[Task statement] Return the records exactly, from the first line through the "SevenNet-l3i5: machine-learned potential, relaxed" line.

[Saved data entries]
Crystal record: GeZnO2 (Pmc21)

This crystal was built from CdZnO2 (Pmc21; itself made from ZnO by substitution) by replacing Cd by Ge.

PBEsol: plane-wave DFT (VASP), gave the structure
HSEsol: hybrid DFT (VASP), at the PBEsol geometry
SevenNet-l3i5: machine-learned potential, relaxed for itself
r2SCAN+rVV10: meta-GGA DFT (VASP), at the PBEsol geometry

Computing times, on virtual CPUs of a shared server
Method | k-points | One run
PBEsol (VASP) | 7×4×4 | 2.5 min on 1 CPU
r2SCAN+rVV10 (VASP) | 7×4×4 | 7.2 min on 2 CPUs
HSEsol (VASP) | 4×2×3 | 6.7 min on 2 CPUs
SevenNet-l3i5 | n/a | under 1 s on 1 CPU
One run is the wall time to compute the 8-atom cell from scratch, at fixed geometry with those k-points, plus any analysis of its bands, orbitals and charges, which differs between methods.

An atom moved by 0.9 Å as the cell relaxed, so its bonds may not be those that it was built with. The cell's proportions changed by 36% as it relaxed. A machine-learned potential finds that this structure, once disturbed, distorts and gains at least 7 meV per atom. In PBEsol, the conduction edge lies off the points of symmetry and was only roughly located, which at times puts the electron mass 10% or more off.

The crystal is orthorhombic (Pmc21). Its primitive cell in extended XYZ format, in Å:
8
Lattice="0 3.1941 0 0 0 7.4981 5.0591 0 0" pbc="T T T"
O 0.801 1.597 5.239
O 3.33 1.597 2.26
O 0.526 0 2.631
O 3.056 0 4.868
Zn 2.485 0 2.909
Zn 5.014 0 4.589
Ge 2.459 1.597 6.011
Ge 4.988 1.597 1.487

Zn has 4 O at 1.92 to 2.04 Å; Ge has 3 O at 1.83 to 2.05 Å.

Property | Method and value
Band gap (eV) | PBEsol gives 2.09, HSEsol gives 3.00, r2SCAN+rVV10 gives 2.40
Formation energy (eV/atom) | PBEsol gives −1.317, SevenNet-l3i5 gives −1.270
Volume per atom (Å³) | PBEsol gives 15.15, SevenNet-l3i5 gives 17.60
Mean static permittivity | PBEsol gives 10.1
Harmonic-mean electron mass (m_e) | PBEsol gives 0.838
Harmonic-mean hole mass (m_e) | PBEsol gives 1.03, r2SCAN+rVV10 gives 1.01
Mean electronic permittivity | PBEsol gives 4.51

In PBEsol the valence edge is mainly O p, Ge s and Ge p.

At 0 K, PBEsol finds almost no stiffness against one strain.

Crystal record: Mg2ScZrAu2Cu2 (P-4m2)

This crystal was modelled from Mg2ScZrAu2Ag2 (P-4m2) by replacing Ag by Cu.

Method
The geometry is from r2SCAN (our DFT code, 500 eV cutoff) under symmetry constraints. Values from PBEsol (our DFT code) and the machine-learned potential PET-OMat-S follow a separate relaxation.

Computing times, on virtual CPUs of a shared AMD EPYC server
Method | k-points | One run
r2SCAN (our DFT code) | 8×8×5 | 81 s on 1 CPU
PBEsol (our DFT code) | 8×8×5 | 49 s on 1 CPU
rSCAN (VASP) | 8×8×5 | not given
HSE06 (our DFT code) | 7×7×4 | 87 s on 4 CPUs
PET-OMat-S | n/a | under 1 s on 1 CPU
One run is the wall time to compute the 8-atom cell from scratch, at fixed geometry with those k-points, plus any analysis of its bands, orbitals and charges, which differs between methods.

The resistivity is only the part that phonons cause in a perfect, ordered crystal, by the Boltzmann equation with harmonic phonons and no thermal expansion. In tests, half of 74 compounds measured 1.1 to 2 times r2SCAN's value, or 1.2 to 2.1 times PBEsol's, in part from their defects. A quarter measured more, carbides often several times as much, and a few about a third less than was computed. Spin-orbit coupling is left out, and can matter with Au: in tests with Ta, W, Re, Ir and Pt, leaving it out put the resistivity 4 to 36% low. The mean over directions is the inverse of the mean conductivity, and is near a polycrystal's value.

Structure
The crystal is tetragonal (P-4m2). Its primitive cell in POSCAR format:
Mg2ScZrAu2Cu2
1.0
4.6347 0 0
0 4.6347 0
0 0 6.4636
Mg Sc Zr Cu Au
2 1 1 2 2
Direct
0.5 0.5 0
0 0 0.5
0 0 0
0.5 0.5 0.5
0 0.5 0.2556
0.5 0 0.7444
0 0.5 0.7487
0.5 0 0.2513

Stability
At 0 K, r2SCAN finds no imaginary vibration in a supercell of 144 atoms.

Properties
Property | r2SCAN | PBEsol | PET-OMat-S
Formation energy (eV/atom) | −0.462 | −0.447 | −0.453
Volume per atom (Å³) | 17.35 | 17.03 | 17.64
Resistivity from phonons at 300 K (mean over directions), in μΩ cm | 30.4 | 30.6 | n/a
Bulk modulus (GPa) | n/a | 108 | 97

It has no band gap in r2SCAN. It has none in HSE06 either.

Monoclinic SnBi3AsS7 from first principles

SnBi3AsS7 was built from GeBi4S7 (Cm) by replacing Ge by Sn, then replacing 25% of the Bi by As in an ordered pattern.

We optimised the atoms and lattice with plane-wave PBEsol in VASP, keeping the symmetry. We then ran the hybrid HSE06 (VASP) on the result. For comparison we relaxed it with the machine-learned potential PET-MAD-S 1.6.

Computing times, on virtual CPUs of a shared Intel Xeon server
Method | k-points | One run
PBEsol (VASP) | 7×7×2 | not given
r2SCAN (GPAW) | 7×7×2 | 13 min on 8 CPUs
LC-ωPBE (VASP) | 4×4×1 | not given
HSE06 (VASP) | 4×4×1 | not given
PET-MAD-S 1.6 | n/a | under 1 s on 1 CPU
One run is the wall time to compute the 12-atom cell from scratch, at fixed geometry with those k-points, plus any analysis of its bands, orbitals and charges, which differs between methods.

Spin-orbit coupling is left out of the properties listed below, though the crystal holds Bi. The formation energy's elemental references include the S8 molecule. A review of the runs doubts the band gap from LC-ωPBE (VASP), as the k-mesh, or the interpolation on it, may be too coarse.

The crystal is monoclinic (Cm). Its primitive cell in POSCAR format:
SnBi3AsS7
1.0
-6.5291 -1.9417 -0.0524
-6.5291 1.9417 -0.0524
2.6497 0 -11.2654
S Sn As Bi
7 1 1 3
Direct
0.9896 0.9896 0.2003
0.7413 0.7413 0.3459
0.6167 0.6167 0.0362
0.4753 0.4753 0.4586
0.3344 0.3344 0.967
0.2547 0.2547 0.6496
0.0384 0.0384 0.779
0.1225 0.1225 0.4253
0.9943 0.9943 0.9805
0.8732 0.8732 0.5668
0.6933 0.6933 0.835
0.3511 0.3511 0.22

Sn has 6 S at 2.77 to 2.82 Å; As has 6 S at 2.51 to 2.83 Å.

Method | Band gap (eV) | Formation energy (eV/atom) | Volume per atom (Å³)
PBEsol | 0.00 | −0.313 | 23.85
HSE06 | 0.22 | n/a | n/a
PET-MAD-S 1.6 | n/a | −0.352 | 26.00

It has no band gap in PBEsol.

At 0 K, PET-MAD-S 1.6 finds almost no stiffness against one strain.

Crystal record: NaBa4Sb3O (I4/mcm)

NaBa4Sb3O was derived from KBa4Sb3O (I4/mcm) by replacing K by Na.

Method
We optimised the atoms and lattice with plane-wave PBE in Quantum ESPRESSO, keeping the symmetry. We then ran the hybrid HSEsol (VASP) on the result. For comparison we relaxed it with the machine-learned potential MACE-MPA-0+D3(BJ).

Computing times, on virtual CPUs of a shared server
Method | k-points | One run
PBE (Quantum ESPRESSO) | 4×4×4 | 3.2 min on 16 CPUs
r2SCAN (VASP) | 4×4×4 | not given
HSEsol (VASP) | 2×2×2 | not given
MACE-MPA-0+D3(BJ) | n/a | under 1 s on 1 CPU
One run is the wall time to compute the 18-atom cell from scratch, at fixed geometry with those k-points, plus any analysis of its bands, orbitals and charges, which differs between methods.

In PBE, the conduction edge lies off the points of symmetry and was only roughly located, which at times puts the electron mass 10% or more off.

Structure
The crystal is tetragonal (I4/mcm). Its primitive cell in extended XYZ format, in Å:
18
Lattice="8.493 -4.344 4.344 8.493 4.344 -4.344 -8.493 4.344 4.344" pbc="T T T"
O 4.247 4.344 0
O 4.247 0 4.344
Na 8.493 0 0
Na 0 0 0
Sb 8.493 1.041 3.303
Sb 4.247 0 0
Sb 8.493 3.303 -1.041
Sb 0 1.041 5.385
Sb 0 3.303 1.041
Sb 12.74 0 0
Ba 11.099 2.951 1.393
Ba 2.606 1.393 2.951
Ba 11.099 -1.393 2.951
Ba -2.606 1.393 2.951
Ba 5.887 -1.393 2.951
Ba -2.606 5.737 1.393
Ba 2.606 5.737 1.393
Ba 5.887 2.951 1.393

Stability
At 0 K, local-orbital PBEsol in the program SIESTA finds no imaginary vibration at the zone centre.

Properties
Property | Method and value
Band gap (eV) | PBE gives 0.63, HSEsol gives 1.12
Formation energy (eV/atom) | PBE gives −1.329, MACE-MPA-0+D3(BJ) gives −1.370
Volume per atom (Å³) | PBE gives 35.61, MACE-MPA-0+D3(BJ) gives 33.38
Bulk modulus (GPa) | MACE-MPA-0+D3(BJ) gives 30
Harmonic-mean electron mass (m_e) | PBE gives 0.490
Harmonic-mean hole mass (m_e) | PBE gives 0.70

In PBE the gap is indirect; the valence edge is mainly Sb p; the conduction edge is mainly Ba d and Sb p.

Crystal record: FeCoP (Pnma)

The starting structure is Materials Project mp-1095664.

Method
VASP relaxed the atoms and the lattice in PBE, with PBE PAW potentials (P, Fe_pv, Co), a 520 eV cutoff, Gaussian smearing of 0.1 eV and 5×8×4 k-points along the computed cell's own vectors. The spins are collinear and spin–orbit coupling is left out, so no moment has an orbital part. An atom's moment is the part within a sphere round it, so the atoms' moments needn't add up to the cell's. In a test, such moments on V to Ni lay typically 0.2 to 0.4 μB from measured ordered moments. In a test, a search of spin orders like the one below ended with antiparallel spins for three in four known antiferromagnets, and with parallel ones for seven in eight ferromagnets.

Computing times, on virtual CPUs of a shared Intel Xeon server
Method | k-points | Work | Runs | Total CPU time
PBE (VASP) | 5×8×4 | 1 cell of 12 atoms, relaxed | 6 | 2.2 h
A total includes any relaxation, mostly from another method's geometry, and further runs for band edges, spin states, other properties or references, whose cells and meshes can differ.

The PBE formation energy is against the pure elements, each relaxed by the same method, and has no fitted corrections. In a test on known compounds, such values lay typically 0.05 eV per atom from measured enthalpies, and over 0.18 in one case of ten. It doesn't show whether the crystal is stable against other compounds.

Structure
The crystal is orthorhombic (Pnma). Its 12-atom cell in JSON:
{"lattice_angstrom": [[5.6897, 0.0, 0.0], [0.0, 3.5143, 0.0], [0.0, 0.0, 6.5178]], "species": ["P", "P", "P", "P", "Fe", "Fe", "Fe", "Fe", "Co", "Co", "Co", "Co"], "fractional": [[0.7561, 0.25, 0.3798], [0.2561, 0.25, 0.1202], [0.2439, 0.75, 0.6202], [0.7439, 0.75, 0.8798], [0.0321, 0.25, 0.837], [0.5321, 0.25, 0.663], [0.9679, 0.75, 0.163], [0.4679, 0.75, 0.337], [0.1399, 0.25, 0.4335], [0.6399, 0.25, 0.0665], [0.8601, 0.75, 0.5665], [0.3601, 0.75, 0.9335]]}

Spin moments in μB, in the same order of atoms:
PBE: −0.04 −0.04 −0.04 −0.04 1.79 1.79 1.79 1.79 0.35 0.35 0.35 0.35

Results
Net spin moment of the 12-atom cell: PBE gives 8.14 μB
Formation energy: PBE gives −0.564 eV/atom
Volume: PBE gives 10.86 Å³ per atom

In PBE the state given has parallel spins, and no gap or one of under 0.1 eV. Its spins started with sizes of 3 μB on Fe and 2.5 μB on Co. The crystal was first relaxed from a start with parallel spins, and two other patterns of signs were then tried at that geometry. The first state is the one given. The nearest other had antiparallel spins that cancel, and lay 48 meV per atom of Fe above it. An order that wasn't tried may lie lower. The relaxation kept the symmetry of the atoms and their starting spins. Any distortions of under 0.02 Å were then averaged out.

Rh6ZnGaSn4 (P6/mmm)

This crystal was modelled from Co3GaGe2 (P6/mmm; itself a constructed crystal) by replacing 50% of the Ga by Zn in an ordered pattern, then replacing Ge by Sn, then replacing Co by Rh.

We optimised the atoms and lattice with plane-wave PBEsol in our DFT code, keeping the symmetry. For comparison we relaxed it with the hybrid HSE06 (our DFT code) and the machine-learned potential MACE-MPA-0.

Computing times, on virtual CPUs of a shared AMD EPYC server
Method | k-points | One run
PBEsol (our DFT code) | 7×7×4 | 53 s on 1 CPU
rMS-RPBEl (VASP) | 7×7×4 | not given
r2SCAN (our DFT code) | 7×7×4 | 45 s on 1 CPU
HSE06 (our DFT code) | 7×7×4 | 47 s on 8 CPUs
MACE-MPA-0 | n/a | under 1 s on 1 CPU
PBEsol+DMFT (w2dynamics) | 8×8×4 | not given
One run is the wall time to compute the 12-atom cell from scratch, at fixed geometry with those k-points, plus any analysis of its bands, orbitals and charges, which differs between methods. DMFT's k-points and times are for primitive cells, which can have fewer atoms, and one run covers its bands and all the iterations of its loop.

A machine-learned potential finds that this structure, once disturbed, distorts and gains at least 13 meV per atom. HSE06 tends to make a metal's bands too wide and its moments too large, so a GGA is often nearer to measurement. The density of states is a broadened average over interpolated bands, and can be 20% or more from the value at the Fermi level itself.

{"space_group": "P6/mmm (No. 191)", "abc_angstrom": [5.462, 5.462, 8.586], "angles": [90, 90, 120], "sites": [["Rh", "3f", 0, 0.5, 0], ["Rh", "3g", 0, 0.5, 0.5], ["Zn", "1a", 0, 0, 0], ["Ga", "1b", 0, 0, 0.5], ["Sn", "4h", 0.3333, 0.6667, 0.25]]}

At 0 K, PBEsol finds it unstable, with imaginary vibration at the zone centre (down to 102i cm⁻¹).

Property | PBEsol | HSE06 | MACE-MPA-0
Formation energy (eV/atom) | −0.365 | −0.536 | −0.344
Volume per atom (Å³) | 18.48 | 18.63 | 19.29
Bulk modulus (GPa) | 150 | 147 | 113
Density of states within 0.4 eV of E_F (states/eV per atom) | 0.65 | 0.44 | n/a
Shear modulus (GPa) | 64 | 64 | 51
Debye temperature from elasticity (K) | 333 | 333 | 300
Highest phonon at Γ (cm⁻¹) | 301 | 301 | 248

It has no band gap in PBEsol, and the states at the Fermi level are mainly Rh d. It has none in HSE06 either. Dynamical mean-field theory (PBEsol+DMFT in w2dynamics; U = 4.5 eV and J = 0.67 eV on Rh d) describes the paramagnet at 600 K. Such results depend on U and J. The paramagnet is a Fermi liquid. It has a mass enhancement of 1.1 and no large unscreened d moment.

[Task response]
Crystal record: GeZnO2 (Pmc21)

This crystal was built from CdZnO2 (Pmc21; itself made from ZnO by substitution) by replacing Cd by Ge.

PBEsol: plane-wave DFT (VASP), gave the structure
HSEsol: hybrid DFT (VASP), at the PBEsol geometry
SevenNet-l3i5: machine-learned potential, relaxed for itself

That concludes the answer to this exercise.